Upstream Caching: A Django Developer Crash Course

The Golden Rule for Django Developers is “Don’t prematurely optimize code.” But when a website goes live, user demand can outweigh site functionality, meaning slower page loads and a downgraded user experience. Code optimization is no longer a waste of time—it’s required.

There are several ways to optimize, but scaling out horizontally to deal with growing demand gets expensive. Luckily, there’s still a way to salvage your code without breaking the bank: You can cache.

But what is cache?

Caching is a fancy word for being lazy or, more accurately, letting your servers be lazy. The concept is that we can reuse what we’ve done before so that we don’t have to needlessly redo it. A cache, therefore, is an ephemeral memory bank that provides quick access to previously computed data where you need it, when you need it.

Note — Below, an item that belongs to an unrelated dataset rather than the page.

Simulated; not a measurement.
{"formula": "Ge2SiF8", "space_group": "C2/m", "property": "band gap under pressure", "method": {"name": "r²SCAN+rVV10, from cells of slightly less and more volume with the shape and atoms relaxed, at 0 K", "program": "dft", "known_error": "In our tests of r²SCAN on nine mostly stiff crystals without moments, the gap's dE/d ln V was on average 1.0 eV from the measured one and its dE/dP 7 meV per GPa, though a soft crystal's error per GPa can be many times that."}, "notes": ["Its molecules, chains or layers are only weakly bound to one another, so the modulus, and any slope per GPa, is rough.", "The remaining notes are on the crystal's structure and ground state.", "The gap of a halide in r²SCAN+rVV10 is typically 25 to 35% too narrow, by our tests."], "caution": "Some of these results are doubtful; see the notes after them.", "values": {"gap_slope_with_pressure_meV_per_GPa": -57.9, "gap_slope_with_log_volume_eV": 1.49, "least_direct_gap_slope_with_log_volume_eV": 1.4, "hydrostatic_bulk_modulus_GPa": 25.8}, "structure": {"cell": {"a": 9.066, "b": 6.766, "c": 4.989, "beta": 105.77}, "sites": [["Ge", "4i", 0.3525, 0, 0.7327], ["Si", "2a", 0, 0, 0], ["F", "4i", 0.1136, 0, 0.7821], ["F", "4i", 0.3989, 0, 0.1208], ["F", "8j", 0.112, 0.1762, 0.1988]], "relaxed_in": "r²SCAN+rVV10", "starting_structure": "a calculated one from the Alexandria database"}, "ground_state": {"method": "r²SCAN+rVV10", "program": "dft", "energy_above_hull_meV_per_atom": 30, "band_gap_eV": 5.24, "magnetic_order": "none"}, "notes_on_the_results": {"notes": ["With 2% less and more volume (steps of 0.02 in ln V), and the shape and atoms relaxed, the pressure changes by +0.58 and −0.45 GPa, which is a bulk modulus of 25.8 GPa. Each 1% of volume changes a by 0.21%, b by 0.08% and c by 0.73%, and the angles too.", "The r²SCAN+rVV10 gap changes by −31 meV when squeezed and by +28 meV when stretched, so dE/d ln V is 1.49 eV and dE/dP is −57.9 meV per GPa.", "The least direct gap changes by −29 meV when squeezed and by +27 meV when stretched, so its dE/d ln V is 1.40 eV and its dE/dP is −54.4 meV per GPa.", "Its elastic constants didn't settle whether the structure is mechanically stable, and these results are for it with its symmetry kept."]}, "run_times": {"this_property": ["r²SCAN+rVV10 relaxation in a fixed cell, 9 runs (11 atoms, 288 k-points): from 7 s (1 step) to 19 s (7 steps) on 16 vCPUs (AMD EPYC), summing to 1.9 min.", "r²SCAN+rVV10 single point with band energies, 3 runs (11 atoms, 64 k-points, bands at 64 k-points): 13 s each on 4 vCPUs (AMD EPYC), summing to 39 s.", "Together these used 33 vCPU-minutes."]}}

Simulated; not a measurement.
{"formula": "PbWO4", "space_group": "I4_1/a", "property": "relaxed structure and ground state", "method": {"name": "vdW-DF2", "program": "VASP 6.6.1", "in_general": "The crystal is relaxed with density functional theory in VASP, a plane-wave PAW code, using vdW-DF2, a nonlocal van der Waals functional, with spin. DFT starts from a learned potential's guess (PET-MAD or PET-OMat) where that lies near the starting structure, and from the starting structure too where the guess goes far. A few collinear magnetic orders are tried wherever a moment survives, and the relaxation keeps the starting symmetry unless such an order lowers it. All this is at 0 K, for perfectly ordered crystals, without zero-point energy, spin–orbit coupling or a Hubbard U. VASP gives the energies, forces and stresses, and our own optimiser moves the atoms and the cell, with the stress corrected for the finite cutoff.", "caveats": ["Spin–orbit coupling, which is left out, may narrow this gap. In our tests on 186 insulators with lead, pooled over methods from PBE and r²SCAN to hybrids and G₀W₀, it took 0.3 eV off the gap in the median, and up to 1.4."]}, "values": {"volume_Å3_per_atom": 16.41, "density_g_per_cm3": 7.67, "formation_energy_eV_per_atom": -2.295, "band_gap_eV": 3.41, "least_direct_gap_eV": 3.47, "magnetic_order": "none"}, "structure": {"origin_choice": 2, "cell": {"a": 5.617, "c": 12.488}, "sites": [["Pb", "4a", 0, 0.25, 0.125], ["W", "4b", 0, 0.25, 0.625], ["O", "16f", 0.1367, 0.0166, 0.7057]], "relaxed_in": "vdW-DF2", "starting_structure": "a measured one from the Crystallography Open Database", "before_relaxation": {"space_group": "I4_1/a", "origin_choice": 2, "cell": {"a": 5.432, "c": 12.048}, "sites": [["Pb", "4a", 0, 0.25, 0.125], ["W", "4b", 0, 0.25, 0.625], ["O", "16f", 0.1416, 0.0158, 0.7092]]}}, "measured": ["Measured at 290 K: a = 5.432 Å and c = 12.048 Å (Chipaux et al., Journal of Alloys and Compounds, 2001; COD 9009813). The relaxed volume is 10.8% larger. In the measured cell, the relaxed fractional coordinates put every atom within 0.05 Å of its measured place."], "notes_on_the_results": {"notes": ["Relaxed PbWO₄: space group I4_1/a, 12 atoms in the primitive cell, 16.41 Å³ per atom, 7.67 g/cm³", "Neighbours: Pb has 8 O (4 at 2.70 and 4 at 2.72 Å) [PbO₈ triangular dodecahedron]. W has 4 O at 1.82 Å [WO₄ tetrahedron]. O has 1 W at 1.82 Å and 2 Pb at 2.70 and 2.72 Å. The shortest Pb–W distance is 3.97 Å.", "Formation energy: −2.295 eV per atom, from fcc Pb (space group Fm-3m), bcc W (space group Im-3m) and O₂ molecules.", "Magnetism: no moments survive from a start with parallel spins.", "Band gap (vdW-DF2): 3.41 eV, indirect, from a point near k = (0.36, 0.35, 0) to a point near k = (0.47, 0.02, 0). The least direct gap is 3.47 eV, at a point near k = (0.46, 0.04, 0). Spin–orbit coupling, which is left out, may narrow this gap. In our tests on 186 insulators with lead, pooled over methods from PBE and r²SCAN to hybrids and G₀W₀, it took 0.3 eV off the gap in the median, and up to 1.4. Here k is in the reciprocal axes of the conventional cell."]}, "run_times": {"this_calculation": ["VASP, vdW-DF2 single point (12 atoms, 32 k-points, spin-polarised, light settings): 68 s on 16 vCPUs (AMD EPYC).", "The learned potential PET-OMat, finite-difference Hessian to precondition DFT's relaxation, 2 runs (12 atoms): 10 s each on 4 vCPUs (AMD EPYC).", "VASP, vdW-DF2 relaxation, 2 runs (12 atoms): 2.7 min (128 k-points, 3 steps) and 2.9 min (32 k-points, 5 steps) on 16 vCPUs (AMD EPYC).", "VASP, vdW-DF2 single point with band energies (12 atoms, 4×4×4 k-mesh, bands at 66 k-points): 1.7 min on 16 vCPUs (AMD EPYC).", "Together these used 2.3 vCPU-hours."]}}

To explain how caching fits into a computing system, we can look at a standard web infrastructure. Let’s use Amazon’s:

Django_Developers_Amazon_Chart1

    • There’s an Elastic Load Balancer (a device that spreads capacity across many servers) that goes into a cluster of EC2 Servers (which allow for scaled computing)
    • The EC2 Servers dump some static content into S3 Buckets (a static file storage)
    • The EC2 Servers then talk to an RDS Backend (a durable database) to get things done

Now, let’s look at that same system with the addition of caching.

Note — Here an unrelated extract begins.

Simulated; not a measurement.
{"formula": "NiPdCuZn", "space_group": "F-43m", "property": "orbital make-up of the electronic states", "method": {"name": "r²SCAN, with Löwdin's projections of the states", "program": "our DFT code", "known_error": "In our tests on 61 crystals, our DFT code and VASP agreed within 0.05 eV on a centre and 1 point on a share nine times in ten, but another choice of orbitals often changes a share by 10 to 60% of itself, and typically moves a centre by 0.1 eV, or by 0.3 for an early metal's d and 0.7 for a metal's p."}, "notes": ["Our DFT code projects the states on free atoms' orbitals, made orthogonal by Löwdin's method, and our own script averages over energy, so counts and shares are approximate.", "A shell's centre is the mean energy of the middle 80% of its filled states, over all its element's atoms, and its marks are the means around their 10% and 90% points. Its count includes its share of the bonds, so a formally empty shell has one too.", "In our tests against measurement (in arXiv:1505.05245 and arXiv:2007.11150), r²SCAN put the d states of Zn and Cd 1.6 to 3.2 eV too high.", "Energies are from the Fermi level, and states are counted down to −12 eV, or −17 for Zn 3d. A shell may have gaps between its marks, so its centre is a mean and needn't be a level. Weight in a distant band can pull a mark far out, and the centre too.", "Densities of states are of both spins, and are converged to about 5%, except beside narrow peaks and in dips. Those at the Fermi level are averaged over about 0.1 eV, so beside a steep edge they take in its tail."], "caution": "Some of these results are doubtful; see the notes after them.", "values": {"filled_shells": {"Ni 3d": {"electrons_per_atom": 9.0, "centre_eV": -1.31, "lower_mark_eV": -3.2, "upper_mark_eV": -0.6}, "Pd 4d": {"electrons_per_atom": 9.5, "centre_eV": -3.38, "lower_mark_eV": -5.4, "upper_mark_eV": -1.3}, "Cu 3d": {"electrons_per_atom": 9.8, "centre_eV": -2.59, "lower_mark_eV": -4.1, "upper_mark_eV": -1.2}, "Zn 3d": {"electrons_per_atom": 10.0, "centre_eV": -7.24, "lower_mark_eV": -7.4, "upper_mark_eV": -6.4}}, "states_at_the_fermi_level_per_eV_per_atom": 0.2, "mean_states_per_eV_per_atom_in_ranges_from_the_fermi_level": {"−1.5 to 0 eV": 1.57, "−0.3 to 0 eV": 0.22, "0 to 0.3 eV": 0.2, "0 to 1.5 eV": 0.32}, "shares_at_the_fermi_level_percent": {"Ni 3d": 33, "Cu 3d": 13, "Pd 4d": 11, "Zn 3d": 1, "the rest": 42}, "states_at_the_fermi_level_per_eV_per_atom_of_its_element": {"Ni 3d": 0.26, "Pd 4d": 0.086, "Cu 3d": 0.1, "Zn 3d": 0.008}}, "structure": {"cell": {"a": 5.838}, "sites": [["Ni", "4a", 0, 0, 0], ["Pd", "4b", 0.5, 0.5, 0.5], ["Cu", "4c", 0.25, 0.25, 0.25], ["Zn", "4d", 0.75, 0.75, 0.75]], "relaxed_in": "r²SCAN", "starting_structure": "a calculated one from the Alexandria database"}, "ground_state": {"method": "r²SCAN", "program": "our DFT code", "energy_above_hull_meV_per_atom": 81, "magnetic_order": "none"}, "notes_on_the_results": {"notes": ["Within 1.5 eV of the Fermi level the density of states, per eV and atom and averaged over about 0.1 eV, is highest (3.18) at −0.75 eV. It stays above half of that from −0.93 to −0.58 eV. Within 1.5 eV of the Fermi level it is lowest (0.19) at +0.10 eV.", "The rest of the states lies in shells that aren't named, such as most elements' outer s, or in no orbital, as between the atoms. At the Fermi level it is so large that the named shells are a poor description. Most metals' empty p shells aren't projected on, so their neighbours' counts and shares take in part of that weight.", "The remaining notes are on the crystal's structure and ground state.", "The crystal's relaxation began in space group I-4m2 with 4 atoms in the primitive cell, and ended within 0.03 Å of the higher symmetry of space group F-43m."]}, "run_times": {"this_property": ["Our DFT code, r²SCAN single point with density of states (4 atoms, 11×11×11 k-mesh, 19×19×19 k-mesh for the density of states): 22 s on 4 vCPUs (AMD EPYC)."]}}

Django_Developers_Amazon_Chart2

    • A downstream cache is coded before the Elastic Load Balancer and in front of the S3 bucket
    • The EC2 servers then talk to both the RDS and an upstream Elastic Cache, which is Amazon’s trademarked temporary database

We added the downstream cache to deliver pages faster with fewer server resources by re-serving a page generated for one request to future requests for the same page. Upstream cache, on the other hand, can deliver pages faster with fewer server resources by re-using calculated values and content fragments generated during one page view for future page views. Both can transform the speed of your system. The bulleting below summarizes the two options in terms of placement and purpose:

    • Upstream caches are services your servers talk to that live further upstream, away from the user
        • These caches can include computed data, content fragments, and syndicated content
        • Examples: Memcache and Redis
    • Downstream caches are services that users talk to that live further downstream from your servers, toward the user
        • These caches are at the page-level of a website
        • Examples: Cloudfront and other CDNs, or a Squid or Varnish proxy server

So upstream cache’s purpose is to save the results of expensive calculations so that they don’t need to be done again only to provide the same result. To be clear, this isn’t denormalization but rather an entirely temporary hub of data..

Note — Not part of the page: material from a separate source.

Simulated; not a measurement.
{"formula": "TlPbGeCl5", "space_group": "C2/c", "property": "electric field gradients and quadrupole couplings", "method": {"name": "r²SCAN+rVV10", "program": "dft", "known_error": "In our tests on 74 crystals, 83 quadrupole couplings of various elements lay typically 10% from the measured ones, and within 25% four times in five, though small ones can be far off."}, "notes": ["The gradients are for atoms at rest. Vzz is the tensor's principal value of largest size. A coupling is the size of eQVzz/h, for the isotope's tabulated quadrupole moment Q (Stone, IAEA, INDC(NDS)-0833, 2021). A site's number counts its element's sites in the structure's order.", "Spin–orbit coupling is left out, which can move the gradients at and beside Tl and Pb. In our tests it moved some heavy elements' by next to nothing, and Bi's in Bi₂Se₃ by over half.", "We haven't compared a gradient at Tl and Pb with measurement, so the known error doesn't cover it.", "The remaining notes are on the crystal's structure and ground state.", "Without spin–orbit coupling, the gap in r²SCAN+rVV10 of a halide of Tl or Pb is typically about 10% too narrow.", "With spin–orbit coupling a gap in r²SCAN+rVV10 is usually too narrow, so it needn't be nearer the real one than the gap without."], "caution": "Some of these results are doubtful; see the notes after them.", "structure": {"cell": {"a": 10.164, "b": 11.219, "c": 9.426, "beta": 112.43}, "sites": [["Tl", "4e", 0, 0.0809, 0.25], ["Pb", "4c", 0.25, 0.25, 0], ["Ge", "4e", 0, 0.4943, 0.25], ["Cl", "4e", 0, 0.8111, 0.25], ["Cl", "8f", 0.0157, 0.3477, 0.0769], ["Cl", "8f", 0.2181, 0.0092, 0.0952]], "relaxed_in": "r²SCAN+rVV10", "starting_structure": "a calculated one from the Alexandria database"}, "values": {"sites": {"Tl": {"Vzz_1e21_V_per_m2": 7.78, "asymmetry": 0.54}, "Pb": {"Vzz_1e21_V_per_m2": 18.5, "asymmetry": 0.58}, "Ge": {"Vzz_1e21_V_per_m2": -7.67, "asymmetry": 0.46, "isotope": "73Ge", "quadrupole_coupling_size_MHz": 36.4, "highest_NQR_line_MHz": 5.96}, "Cl1": {"Vzz_1e21_V_per_m2": 8.24, "asymmetry": 0.72, "Vzz_axis": "at 15° to its shortest bond (to Pb)", "isotope": "35Cl", "quadrupole_coupling_size_MHz": 16.3, "highest_NQR_line_MHz": 8.8}, "Cl2": {"Vzz_1e21_V_per_m2": 13.5, "asymmetry": 0.16, "Vzz_axis": "towards a neighbouring Ge", "isotope": "35Cl", "quadrupole_coupling_size_MHz": 26.7, "highest_NQR_line_MHz": 13.4}, "Cl3": {"Vzz_1e21_V_per_m2": -3.94, "asymmetry": 0.99, "isotope": "35Cl", "quadrupole_coupling_size_MHz": 7.78, "highest_NQR_line_MHz": 4.48}}}, "ground_state": {"method": "r²SCAN+rVV10", "program": "dft", "energy_above_hull_meV_per_atom": 93, "magnetic_order": "none"}, "notes_on_the_results": {"notes": ["By Löwdin's projections, Cl1's p orbital along the axis of Vzz holds 1.71 electrons, and the two across it 1.88 each on average; Cl2's p orbital along the axis of Vzz holds 1.60 electrons, and the two across it 1.89 each on average; Cl3's p orbital along the axis of Vzz holds 1.87 electrons, and the two across it 1.78 each on average. These counts move charge from anions to cations, so they compare only between sites with like neighbours, and to about 0.03 electron. In our tests such counts followed large changes of a gradient, but not always those of about 10%.", "Where the asymmetry is near 1, Vzz's sign and axis say little."]}, "run_times": {"this_property": ["r²SCAN+rVV10 single point with electric field gradients (16 atoms, 96 k-points): 20 s on 16 vCPUs (Intel Xeon).", "r²SCAN+rVV10 single point (16 atoms, 96 k-points): 30 s on 16 vCPUs (Intel Xeon).", "Together these used 13 vCPU-minutes."]}}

Upstream caching is dependent on a definition of its longevity. You can set a cache key to live for a fixed lifetime or your code can invalidate a cache key when it’s no longer useful, depending on the purpose of your cache. This approach requires far less code complexity for situations where slightly stale data, like 1-hour old data, and content are acceptable to your application’s business requirements.

Invalidated cache values make it so that, despite the time that has passed, when new, more relevant values come along, they’ll simply replace the old cache. You can ensure an always-fresh message board by using an invalidated cache setup, for example, but you should be aware that invalidating cache keys is a complex and highly application-specific solution.

There are good places in your code to use upstream cache and then there are times that you should definitely reconsider it. Before you cache, consider the following:

Good Times to use Upstream Cache:

    • Properties are good for caching. In Python, these are denoted with object methods decorated with the @property decorator. Since properties take no arguments yet perform calculations, per object caching of property values often saves you from needlessly repetitive calculations.
    • Compiled things, like templates, are good for caching because they can be pickled and serialized to avoid redundant computation steps.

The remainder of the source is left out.